Hi Morgen:

I agree with you that making Chandler an IMAP server is a good idea if it's as easy as you think.

However, I don't think that just because Outlook Express or Thunderbird were a huge amount of work we should conclude that we can't make a useful email client without duplicating their work. Consider situations where a different way of approaching familiar problems lead to new kinds of applications. For example, Lightroom or Aperture versus Photoshop. Or Quicken versus the spreadsheet. Or mouse based editing versus vi. Or the iApps. I wouldn't be surprised that there is a simple but different approach to email that could result in a similar paradigm shift -- and I think that's how we can have the biggest impact.

John

Morgen Sagen wrote:

On Jan 14, 2006, at 3:57 PM, John Anderson wrote:

While I think Morgen's idea is intriguing, I don't think that he's a very typical customer -- or if he is, Chandler's user base will be almost zero.
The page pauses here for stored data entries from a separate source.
Simulation summary

Within HSE, Y2Cu2O5(100) (C2/m) (film 17.2 angstroms in thickness) is found to have a DOS near E_F (about ±0.2 eV) of 0.202 states/eV per atom.
Within HSE, Ti4CoSn(101) (P4/mcc) (film 8.0 angstroms in thickness) is found to have a DOS near E_F (about ±0.2 eV) of 0.540 states/eV per atom.
Within SCAN+rVV10, PdSnSe2(11-20) (R-3m) (film 3.9 angstroms in thickness) is found to have a DOS near E_F (about ±0.2 eV) of 0.430 states/eV per atom.
Within DFT-LDA, UCuBi2(100) (P4/nmm) (film 6.8 angstroms in thickness) (remark: not the ground state) is found to have a DOS near E_F (about ±0.2 eV) of 2.779 states/eV per atom, a spin polarization P close to the Fermi level of 83.08 % and a maximum atom-resolved spin moment of 2.094 μ_B.
A (010) film of Mg2Zn3Al2 (about 10 Å thick (on the ordered crystal's own axes), with Cd for the outermost Mg) was studied in HISS, where its DOS near E_F (about ±0.2 eV) equals 0.374 states/eV per atom.
IrRh2Al3(101) (P4/mmm) (film 11.3 angstroms in thickness) was studied in HSE12, where its DOS near E_F (about ±0.2 eV) equals 0.161 states/eV per atom.
Within MVS, a (010) film of TiCoAl4 (≈10-Å-thick layer with the outermost Al substituted by Pt, indices in the ordered crystal's lattice basis) is found to have a DOS near E_F (about ±0.2 eV) of 0.675 states/eV per atom.
A (101) film of NbRh (thickness ≈ 11 Å, Ta substituted for the outermost Nb) was studied in HSEsol, where its DOS near E_F (about ±0.2 eV) equals 0.466 states/eV per atom.
Within HSEsol, Fe3PtNi2(110) (P4/mmm) (film 7.3 angstroms in thickness) is found to have a DOS near E_F (about ±0.2 eV) of 0.311 states/eV per atom and a maximum atom-resolved spin moment of 3.465 μ_B.
Nb5Ge(010) (Cmmm) (film 13.5 angstroms in thickness) was studied in GGA-PBEsol, where its DOS near E_F (about ±0.2 eV) equals 1.125 states/eV per atom.
Ta4Mn (I4/m) was studied in MGGAC, where its DOS near E_F (about ±0.2 eV) equals 0.741 states/eV per atom.
KRh2P2(101) (I4/mmm) (film 3.7 angstroms in thickness) was studied in HSE, where its DOS near E_F (about ±0.2 eV) equals 0.590 states/eV per atom.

- clean (110) surface of tungsten, H2 adsorbed on a full inhibitor layer of trimethoxy(propyl)silane (bound by Si(nPr)(OMe)3 → SiC5H13O2* + CH2O* + ½ H2; 2.0 per nm²), in-plane cell area 1.48 nm²: rev-vdW-DF2//r2SCAN+rVV10 (remark: r2SCAN+rVV10 missed its lab check on layers' densities and losses; the reference surface relaxed to a lower form) energy of molecular adsorption, with negative values meaning bound -0.05 eV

Simulation summary

We ran HSE06 on NiZnGe<sub>2</sub>O<sub>6</sub> (#146) and found that its calculated energy gap is 4.53 eV.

With r2SCAN meta-GGA, we obtain for cubic Cu5 Y1 in F-43m a nearest neighbours (Cu–Cu) of 2.44 Å and a nearest neighbours (Y–Cu) of 2.90 Å. With r2SCAN meta-GGA, we obtain for hexagonal Al1 Pt2 Zr1 in P6₃/mmc a reflectance (450 nm) of 50 %, a reflectance (550 nm) of 38 %, a reflectance (633 nm) of 37 % and a reflectance (650 nm) of 37 %. With r2SCAN meta-GGA, we obtain for orthorhombic Ag1 Pd8 Sb2 in Immm a states at the Fermi level per eV per atom of its element (Pd 4d) of 0.23, a states at the Fermi level per eV per atom of its element (Ag 4d) of 0.070, a states at the Fermi level per eV per atom of its element (Sb 5s) of 0.073 and a states at the Fermi level per eV per atom of its element (Sb 5p) of 0.36. With r²SCAN + SOC, we obtain for tetragonal lithium yttrium borohydride (LiY(BH₄)₄) in P-42m a valence spin splitting of 0.00 meV and a conduction spin splitting of 32 meV. With r2SCAN meta-GGA, we obtain for monoclinic Cu2 Mn1 S1 Se3 Sn1 in Cm a quadrupole coupling size (S) of 17.6 MHz and a highest NQR line (S) of 8.81 MHz. Calculations on tetragonal Ba2 Cu1 Ga3 In4 in P-4m2 with r2SCAN meta-GGA yield a unscreened plasma energy of free electrons of 4.01 eV, a least unscreened plasma energy over polarisations of 2.89 eV, a lowest plasmon of 11.22 eV, a plasmonic quality −ε1/ε2 at 633 nm of 0.22, a sunlight absorbed by an opaque piece of 39 % and a daylight through a 10 nm film of 20 %. Calculations on monoclinic H2 P1 Rb1 in C2/c with r2SCAN meta-GGA yield a field gradient Vzz (H) of 1.76 ×10²¹ V/m², a field gradient's asymmetry (H) of 0.17, a quadrupole coupling size (H) of 0.122 MHz and a highest NQR line (H) of 0.096 MHz. With r2SCAN meta-GGA, we obtain for orthorhombic Ni1 Rh2 Zr3 in Cmmm an absorption of a small sphere in water (400 to 700 nm) of 17 μm²/μm³ and an absorption of a small sphere in water (700 to 1350 nm) of 5.7 μm²/μm³.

Simulation summary

* bare W(110) versus amorphous Si3N4 with 4.3 NH2 and 4.3 NH per nm², initial uptake of MoCl5 after the inhibitor acetic acid (100 Pa; a full layer wherever it stays), precursor pressure of 10 Pa: transition-state theory on optB88-vdW//r2SCAN+rVV10 (no better than guessing on published processes) (remark: r2SCAN+rVV10 missed its lab check on sticking probabilities; first steps on ideal surfaces, not a film's selectivity; one patch of a glass that a learned potential made; the slab has a lower form; this approach missed its lab check on selectivity; uptake on Si3N4 is rough; uptake on W(110) may be too low) decadic logarithm of the uptake rate ratio r(W(110))/r(Si3N4) at 400 °C -12.8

Most prospective customers don't need all the features he does and would be quite happy with something that is an improvement over Outlook Express or Thunderbird. To be better, Chandler doesn't have to have all the same features of those products, it just needs to do a better job of what most people need most of the time.

John

Actually, when it comes to email feature requirements, I don't think I'm out of the ordinary at all. There are some basic features that I think just about anyone needs: HTML mail rendering, threaded-conversation support, spam filtering, etc. If we're to ship "something that is an improvement over Outlook Express or Thunderbird" you have to ask yourself how many person-hours went into developing those apps? In less than an hour I downloaded and tweaked a Twisted-IMAP-server implementation and converted it to a Chandler parcel. The next step will be to have it store emails as Chandler items as opposed to Maildir storage.

Perhaps I should have rephrased my proposal as "a way to increase Chandler adoption *until* we're a full blown email client." :-) There's no reason we can't take both approaches, especially if embedding an IMAP server is as simple as I suspect it is.